What is the purpose of education? There are many answers to that question: the acquisition of knowledge, the development of character, learning how to think critically, understanding how to relate to others, finding out where interests and talents lie, and recognising the rewards of hard work.

At St Edward’s, we believe that the primary purpose of education must be to prepare children to take their places in society as independent adults, giving them the points of social reference that they will need to be good citizens and to lead professionally and personally fulfilling lives. On that basis, and especially in our increasingly digitalised and automated society, the development of emotional intelligence is perhaps the most important element in a good education. People matter, and the ability to work with others has never been more important. Co-education has a vital role to play.

As educators, we know that young people learn from each other. As they prepare to take their places in wider society, children graduating from a co-educational school will have more points of social reference; they will have seen more men and women among the staff as role models; they will have looked up to older girls and older boys together as the leaders among the pupils; they will have seen equality, diversity and inclusion every day; they will be more ready for life in the real world.

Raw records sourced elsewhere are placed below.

Relaxed structures: Cd3HgO4

Films of Cd3HgO4 were cut with (010) or (110) faces. Each has the bulk's composition, and bare surfaces. Indices refer to the conventional cell of the ordered crystal (Pmn21). On the hexagonal axes of the simpler crystal in which Cd and Hg aren't told apart, (010) is of the type {10-10} and (110) is of the type {21-30}. The in-plane lattice was held at the bulk's, and all atoms relaxed.

Cd3HgO4 (Pmn21), relaxed in r2SCAN:
{"group": "Pmn2_1", "cell": {"a": 7.359, "b": 6.372, "c": 5.66}, "sites": [["Cd", "2a", 0, 0.1651, 0.5008], ["Cd", "4b", 0.2489, 0.6675, 0.5004], ["Hg", "2a", 0, 0.8325, 0.9933], ["O", "2a", 0, 0.1755, 0.8931], ["O", "2a", 0, 0.834, 0.4043], ["O", "4b", 0.2433, 0.3375, 0.3926]]}

Cd3HgO4 (Pmn21), relaxed in PBEsol:
{"group": "Pmn2_1", "cell": {"a": 7.305, "b": 6.328, "c": 5.682}, "sites": [["Cd", "2a", 0, 0.1653, 0.5028], ["Cd", "4b", 0.2489, 0.6674, 0.5024], ["Hg", "2a", 0, 0.8326, 0.9958], ["O", "2a", 0, 0.1755, 0.8911], ["O", "2a", 0, 0.8341, 0.4019], ["O", "4b", 0.2434, 0.3375, 0.3906]]}

Cd3HgO4 (Pmn21), relaxed in r2SCAN+D3(BJ)-ATM:
{"group": "Pmn2_1", "cell": {"a": 7.373, "b": 6.385, "c": 5.582}, "sites": [["Cd", "2a", 0, 0.1649, 0.4979], ["Cd", "4b", 0.2488, 0.6675, 0.4975], ["Hg", "2a", 0, 0.8325, 0.9896], ["O", "2a", 0, 0.1753, 0.8963], ["O", "2a", 0, 0.8339, 0.4073], ["O", "4b", 0.2434, 0.3375, 0.3958]]}

The (010) surface of Cd3HgO4 (Pmn21), 12.7 Å film, relaxed in r2SCAN:
32
Lattice="5.6609 0 0 0 7.3583 0 0 0 23.561" pbc="T T F"
O 5.182 3.679 6.386
O 5.051 0 6.552
Cd 2.996 0 6.9
Hg 3.141 3.679 6.905
Cd 0.005 1.848 7.415
Cd 0.005 5.51 7.415
O 2.177 1.828 7.644
O 2.177 5.53 7.644
O 4.994 1.926 9.569
O 4.994 5.433 9.569
Cd 2.787 1.862 9.787
Cd 2.787 5.496 9.787
Hg 5.544 0 10.528
O 2.209 0 10.741
Cd 5.612 3.679 10.712
O 2.165 3.679 10.789
Cd 2.781 0 12.849
O 4.996 0 12.772
O 5.039 3.679 12.82
Hg 2.714 3.679 13.034
Cd 5.618 1.817 13.774
Cd 5.618 5.541 13.774
O 2.163 1.754 13.992
O 2.163 5.605 13.992
O 5.008 1.851 15.917
O 5.008 5.507 15.917
Cd 2.835 1.831 16.146
Cd 2.835 5.527 16.146
Hg 0.311 0 16.656
Cd 0.166 3.679 16.661
O 2.221 3.679 17.009
O 2.352 0 17.175

The (010) surface of Cd3HgO4 (Pmn21), 12.7 Å film, relaxed in PBEsol:
32
Lattice="5.6815 0 0 0 7.3065 0 0 0 23.561" pbc="T T F"
O 5.195 3.653 6.401
O 5.067 0 6.557
Cd 3.039 0 6.993
Hg 3.18 3.653 6.983
Cd 0.013 1.833 7.426
Cd 0.013 5.473 7.426
O 2.171 1.82 7.683
O 2.171 5.486 7.683
O 4.997 1.907 9.566
O 4.997 5.399 9.566
Cd 2.806 1.846 9.815
Cd 2.806 5.46 9.815
Hg 5.573 0 10.536
Cd 5.636 3.653 10.697
O 2.196 0 10.768
O 2.155 3.653 10.802
O 4.996 0 12.759
O 5.037 3.653 12.793
Cd 2.796 0 12.864
Hg 2.733 3.653 13.025
Cd 5.646 1.807 13.746
Cd 5.646 5.499 13.746
O 2.156 1.746 13.995
O 2.156 5.561 13.995
O 5.012 1.833 15.878
O 5.012 5.474 15.878
Cd 2.854 1.82 16.135
Cd 2.854 5.487 16.135
Hg 0.34 0 16.578
Cd 0.198 3.653 16.568
O 2.226 3.653 17.004
O 2.355 0 17.16

The (010) surface of Cd3HgO4 (Pmn21), 12.7 Å film, relaxed in r2SCAN+D3(BJ)-ATM:
32
Lattice="5.5769 0 0 0 7.3743 0 0 0 23.561" pbc="T T F"
O 5.124 3.687 6.374
O 5.001 0 6.523
Cd 2.937 0 6.847
Hg 3.068 3.687 6.877
Cd 5.561 1.853 7.412
Cd 5.561 5.521 7.412
O 2.159 1.824 7.627
O 2.159 5.55 7.627
O 4.941 1.931 9.569
O 4.941 5.444 9.569
Cd 2.729 1.865 9.772
Cd 2.729 5.509 9.772
Hg 5.441 0 10.532
O 2.194 0 10.731
Cd 5.513 3.687 10.721
O 2.155 3.687 10.782
Cd 2.724 0 12.84
O 4.943 0 12.779
O 4.983 3.687 12.83
Hg 2.653 3.687 13.029
Cd 5.517 1.822 13.789
Cd 5.517 5.553 13.789
O 2.152 1.757 13.992
O 2.152 5.618 13.992
O 4.948 1.863 15.934
O 4.948 5.511 15.934
Cd 2.772 1.834 16.149
Cd 2.772 5.54 16.149
Hg 0.28 0 16.684
Cd 0.148 3.687 16.714
O 2.213 3.687 17.038
O 2.336 0 17.187

The (110) surface of Cd3HgO4 (Pmn21), 9.6 Å film, relaxed in r2SCAN:
32
Lattice="9.7335 0 0 0 5.6609 0 0 0 21.7763" pbc="T T F"
O 3.772 2.2 6.429
Hg 2.783 0.467 6.626
O 1.198 4.936 6.942
Cd 2.018 3.078 7.319
O 7.084 2.107 7.719
Cd 6.625 0.082 7.956
Cd 5.121 2.842 8.047
O 4.653 4.965 8.089
Cd 0.549 0.006 8.948
O 0.807 2.193 8.88
Cd 8.447 2.775 9.209
O 8.248 4.978 9.191
O 4.324 2.13 10.038
Cd 4.04 5.579 10.107
O 1.947 5.059 10.517
Hg 2.253 2.768 10.57
Hg 7.469 5.599 11.206
O 7.775 2.229 11.259
Cd 5.682 2.749 11.67
O 5.398 4.96 11.739
O 1.474 2.147 12.585
Cd 1.275 5.605 12.567
Cd 9.173 2.837 12.828
O 8.915 5.023 12.896
Cd 4.601 0.011 13.729
O 5.069 2.135 13.687
Cd 3.097 2.912 13.82
O 2.638 4.938 14.057
Cd 7.704 0.248 14.458
O 8.524 2.106 14.834
Hg 6.939 3.297 15.15
O 5.95 5.03 15.348

The (110) surface of Cd3HgO4 (Pmn21), 9.6 Å film, relaxed in PBEsol:
32
Lattice="9.6651 0 0 0 5.6815 0 0 0 21.7763" pbc="T T F"
O 3.762 2.197 6.462
Hg 2.754 0.486 6.682
O 1.188 4.954 6.967
Cd 2.04 3.119 7.346
O 7.046 2.096 7.733
Cd 6.531 0.104 8.04
Cd 5.104 2.861 8.078
O 4.586 4.961 8.11
O 0.807 2.192 8.872
Cd 0.521 0.019 8.956
Cd 8.396 2.795 9.215
O 8.172 4.982 9.218
O 4.305 2.111 10.048
Cd 3.987 5.6 10.124
Hg 2.242 2.795 10.543
O 1.906 5.062 10.521
Hg 7.412 5.636 11.233
O 7.748 2.221 11.255
Cd 5.667 2.759 11.652
O 5.349 4.952 11.728
O 1.482 2.141 12.559
Cd 1.257 5.636 12.561
Cd 9.133 2.86 12.821
O 8.847 5.032 12.904
Cd 4.549 0.02 13.699
O 5.067 2.12 13.667
Cd 3.122 2.945 13.736
O 2.608 4.936 14.043
Cd 7.614 0.278 14.43
O 8.465 2.114 14.809
Hg 6.899 3.326 15.095
O 5.891 5.037 15.314

The (110) surface of Cd3HgO4 (Pmn21), 9.6 Å film, relaxed in r2SCAN+D3(BJ)-ATM:
32
Lattice="9.7552 0 0 0 5.5769 0 0 0 21.7763" pbc="T T F"
O 3.776 2.186 6.401
Hg 2.801 0.441 6.599
O 1.193 4.859 6.932
Cd 2.013 3.006 7.341
O 7.103 2.107 7.678
Cd 6.672 0.068 7.907
Cd 5.124 2.79 8.026
O 4.68 4.924 8.065
O 0.801 2.173 8.913
Cd 0.579 5.558 8.958
Cd 8.452 2.712 9.203
O 8.283 4.922 9.171
O 4.334 2.128 10.025
Cd 4.073 5.486 10.092
O 1.982 5.001 10.526
Hg 2.264 2.697 10.601
Hg 7.48 5.485 11.175
O 7.762 2.212 11.25
Cd 5.671 2.697 11.685
O 5.41 4.916 11.752
O 1.461 2.134 12.605
Cd 1.292 5.501 12.573
Cd 9.165 2.77 12.818
O 8.943 4.961 12.863
O 5.064 2.135 13.711
Cd 4.62 0.002 13.751
Cd 3.072 2.857 13.869
O 2.641 4.895 14.098
Cd 7.731 0.217 14.435
O 8.55 2.07 14.845
Hg 6.943 3.23 15.177
O 5.968 4.975 15.375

Beyond the unarguable normality of co-education, the range of opportunity and influence in a school like St Edward’s is boundless. Girls and boys take dance lessons together, girls play rugby and boys play netball; there are mixed teams for hockey, cricket and football. Girls and boys play music together, study together, debate together, socialise together, and learn a lifetime of respect and understanding along the way.

The lives of our children need to be a continuous narrative, without an artificial parenthesis during their formative years in education. Separateness and difference are the antithesis of the cohesion and the mutual respect that our society needs, now more than ever. Whatever path children take through school and through life, that sense of togetherness is central to the purpose of their education. And it comes best from co-education.